PROBLEM STATEMENT
Comb the records below for the string "neutral" and copy each line where it turns up.
Start of GIVEN RECORDS
Relaxed structures: TaC

Biaxial strain was applied to TaC in the (10-10) plane. Positive strain is tensile. The atoms and the rest of the lattice relaxed, so that the only stress is the imposed one.

TaC (P-62m), -1% biaxial strain in the (10-10) plane, relaxed in r2SCAN (VASP):
{"group": "Amm2", "cell": {"a": 2.971, "b": 9.336, "c": 5.247}, "sites": [["C", "2a", 0, 0, 0.5993], ["C", "4d", 0, 0.2023, 0.1975], ["Ta", "2a", 0, 0, 0.0081], ["Ta", "4e", 0.5, 0.1657, 0.4987]]}

TaC (P-62m), -1% biaxial strain in the (10-10) plane, relaxed in PBEsol (VASP):
{"group": "Amm2", "cell": {"a": 2.968, "b": 9.238, "c": 5.197}, "sites": [["C", "2a", 0, 0, 0.5947], ["C", "4d", 0, 0.2037, 0.1996], ["Ta", "2a", 0, 0, 0.0074], ["Ta", "4e", 0.5, 0.1656, 0.4994]]}

TaC (P-62m), -2% biaxial strain in the (10-10) plane, relaxed in r2SCAN (VASP):
{"group": "Amm2", "cell": {"a": 2.941, "b": 9.459, "c": 5.194}, "sites": [["C", "2a", 0, 0, 0.6028], ["C", "4d", 0, 0.202, 0.194], ["Ta", "2a", 0, 0, 0.0133], ["Ta", "4e", 0.5, 0.1651, 0.498]]}

TaC (P-62m), -2% biaxial strain in the (10-10) plane, relaxed in PBEsol (VASP):
{"group": "Amm2", "cell": {"a": 2.938, "b": 9.389, "c": 5.144}, "sites": [["C", "2a", 0, 0, 0.5991], ["C", "4d", 0, 0.2031, 0.1947], ["Ta", "2a", 0, 0, 0.0139], ["Ta", "4e", 0.5, 0.1646, 0.4988]]}

TaC (P-62m), -3% biaxial strain in the (10-10) plane, relaxed in r2SCAN (VASP):
{"group": "Amm2", "cell": {"a": 2.911, "b": 9.577, "c": 5.141}, "sites": [["C", "2a", 0, 0, 0.6067], ["C", "4d", 0, 0.2019, 0.1902], ["Ta", "2a", 0, 0, 0.0185], ["Ta", "4e", 0.5, 0.1643, 0.4973]]}

TaC (P-62m), -3% biaxial strain in the (10-10) plane, relaxed in PBEsol (VASP):
{"group": "Amm2", "cell": {"a": 2.908, "b": 9.511, "c": 5.092}, "sites": [["C", "2a", 0, 0, 0.602], ["C", "4d", 0, 0.2029, 0.191], ["Ta", "2a", 0, 0, 0.0191], ["Ta", "4e", 0.5, 0.1637, 0.4985]]}

TaC (P-62m), -3% biaxial strain in the (10-10) plane, other dimensions held, relaxed in r2SCAN (VASP):
{"group": "Amm2", "cell": {"a": 2.911, "b": 9.18, "c": 5.141}, "sites": [["C", "2a", 0, 0, 0.5966], ["C", "4d", 0, 0.2032, 0.1983], ["Ta", "2a", 0, 0, 0.0085], ["Ta", "4e", 0.5, 0.1655, 0.4992]]}

TaC (P-62m), -3% biaxial strain in the (10-10) plane, other dimensions held, relaxed in PBEsol (VASP):
{"group": "Amm2", "cell": {"a": 2.908, "b": 9.092, "c": 5.092}, "sites": [["C", "2a", 0, 0, 0.5918], ["C", "4d", 0, 0.2044, 0.2002], ["Ta", "2a", 0, 0, 0.0077], ["Ta", "4e", 0.5, 0.1655, 0.5]]}
Relaxed structures: SnSi5C6

One point defect at a time was put into SnSi5C6: C vacancy (site 3 of 6); C-on-Si antisite (site 3 of 5); Sn-on-Si antisite (site 4 of 5). The perfect cell has 48 atoms. Its lattice was held, and the atoms relaxed.

A neutral C vacancy (site 3 of 6) in SnSi5C6 (P3m1), 48-atom cell, spin-polarized, relaxed in PBE (GPAW):
{"group": "P3m1", "cell": {"a": 6.363, "c": 15.693}, "sites": [["C", "1a", 0, 0, 0.0449], ["C", "1b", "1/3", "2/3", 0.365], ["C", "1b", "1/3", "2/3", 0.8837], ["C", "1c", "2/3", "1/3", 0.205], ["C", "1c", "2/3", "1/3", 0.5253], ["C", "3d", 0.0004, 0.5002, 0.045], ["C", "3d", 0.0023, 0.5011, 0.7254], ["C", "3d", 0.1666, 0.3332, 0.2052], ["C", "3d", 0.1673, 0.3346, 0.5241], ["C", "3d", 0.3337, 0.1669, 0.3651], ["C", "3d", 0.3354, 0.1677, 0.8838], ["Si", "1a", 0, 0, 0.1663], ["Si", "1a", 0, 0, 0.8483], ["Si", "1b", "1/3", "2/3", 0.0054], ["Si", "1b", "1/3", "2/3", 0.4874], ["Si", "1c", "2/3", "1/3", 0.3263], ["Si", "3d", 0.0003, 0.5002, 0.1663], ["Si", "3d", 0.0008, 0.5004, 0.8442], ["Si", "3d", 0.1669, 0.3338, 0.3265], ["Si", "3d", 0.3327, 0.1663, 0.4869], ["Si", "3d", 0.3341, 0.167, 0.0059], ["Sn", "1c", "2/3", "1/3", 0.6654], ["Sn", "3d", 0.1559, 0.3117, 0.6666]]}

A neutral C-on-Si antisite (site 3 of 5) in SnSi5C6 (P3m1), 48-atom cell, relaxed in PBE (GPAW):
{"group": "P3m1", "cell": {"a": 6.363, "c": 15.693}, "sites": [["C", "1a", 0, 0, 0.059], ["C", "1a", 0, 0, 0.1629], ["C", "1a", 0, 0, 0.7259], ["C", "1b", "1/3", "2/3", 0.3589], ["C", "1b", "1/3", "2/3", 0.8845], ["C", "1c", "2/3", "1/3", 0.205], ["C", "1c", "2/3", "1/3", 0.5256], ["C", "3d", 0.152, 0.3041, 0.2009], ["C", "3d", 0.1672, 0.3344, 0.5248], ["C", "3d", 0.3302, 0.1651, 0.8858], ["C", "3d", 0.3333, 0.1667, 0.3652], ["C", "3d", 0.5002, 0.0003, 0.045], ["C", "3d", 0.5002, 0.0004, 0.7273], ["Si", "1a", 0, 0, 0.8446], ["Si", "1b", "1/3", "2/3", 0.0058], ["Si", "1b", "1/3", "2/3", 0.4842], ["Si", "1c", "2/3", "1/3", 0.326], ["Si", "3d", 0.0002, 0.5001, 0.8461], ["Si", "3d", 0.1631, 0.3262, 0.3229], ["Si", "3d", 0.3305, 0.1652, 0.0085], ["Si", "3d", 0.3333, 0.1666, 0.4868], ["Si", "3d", 0.5019, 0.0039, 0.165], ["Sn", "1c", "2/3", "1/3", 0.6671], ["Sn", "3d", 0.1672, 0.3344, 0.6667]]}

A neutral Sn-on-Si antisite (site 4 of 5) in SnSi5C6 (P3m1), 48-atom cell, relaxed in PBE (GPAW):
{"group": "P3m1", "cell": {"a": 6.363, "c": 15.693}, "sites": [["C", "1a", 0, 0, 0.3524], ["C", "1a", 0, 0, 0.8833], ["C", "1b", "1/3", "2/3", 0.2054], ["C", "1b", "1/3", "2/3", 0.5255], ["C", "1c", "2/3", "1/3", 0.0427], ["C", "1c", "2/3", "1/3", 0.73], ["C", "3d", 0.001, 0.5005, 0.8838], ["C", "3d", 0.1668, 0.3336, 0.0444], ["C", "3d", 0.1674, 0.3348, 0.7265], ["C", "3d", 0.3366, 0.1683, 0.2027], ["C", "3d", 0.3597, 0.1799, 0.5314], ["C", "3d", 0.5005, 0.001, 0.366], ["Si", "1a", 0, 0, 0.0047], ["Si", "1b", "1/3", "2/3", 0.3269], ["Si", "1c", "2/3", "1/3", 0.1627], ["Si", "1c", "2/3", "1/3", 0.8465], ["Si", "3d", 0.0007, 0.5004, 0.0046], ["Si", "3d", 0.1669, 0.3339, 0.165], ["Si", "3d", 0.167, 0.334, 0.8446], ["Si", "3d", 0.3366, 0.1683, 0.323], ["Si", "3d", 0.502, 0.004, 0.4888], ["Sn", "1a", 0, 0, 0.487], ["Sn", "1b", "1/3", "2/3", 0.6661], ["Sn", "3d", 0.3367, 0.1684, 0.6697]]}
End of GIVEN RECORDS
EXERCISE ANSWER
A neutral C vacancy (site 3 of 6) in SnSi5C6 (P3m1), 48-atom cell, spin-polarized, relaxed in PBE (GPAW):
A neutral C-on-Si antisite (site 3 of 5) in SnSi5C6 (P3m1), 48-atom cell, relaxed in PBE (GPAW):
A neutral Sn-on-Si antisite (site 4 of 5) in SnSi5C6 (P3m1), 48-atom cell, relaxed in PBE (GPAW):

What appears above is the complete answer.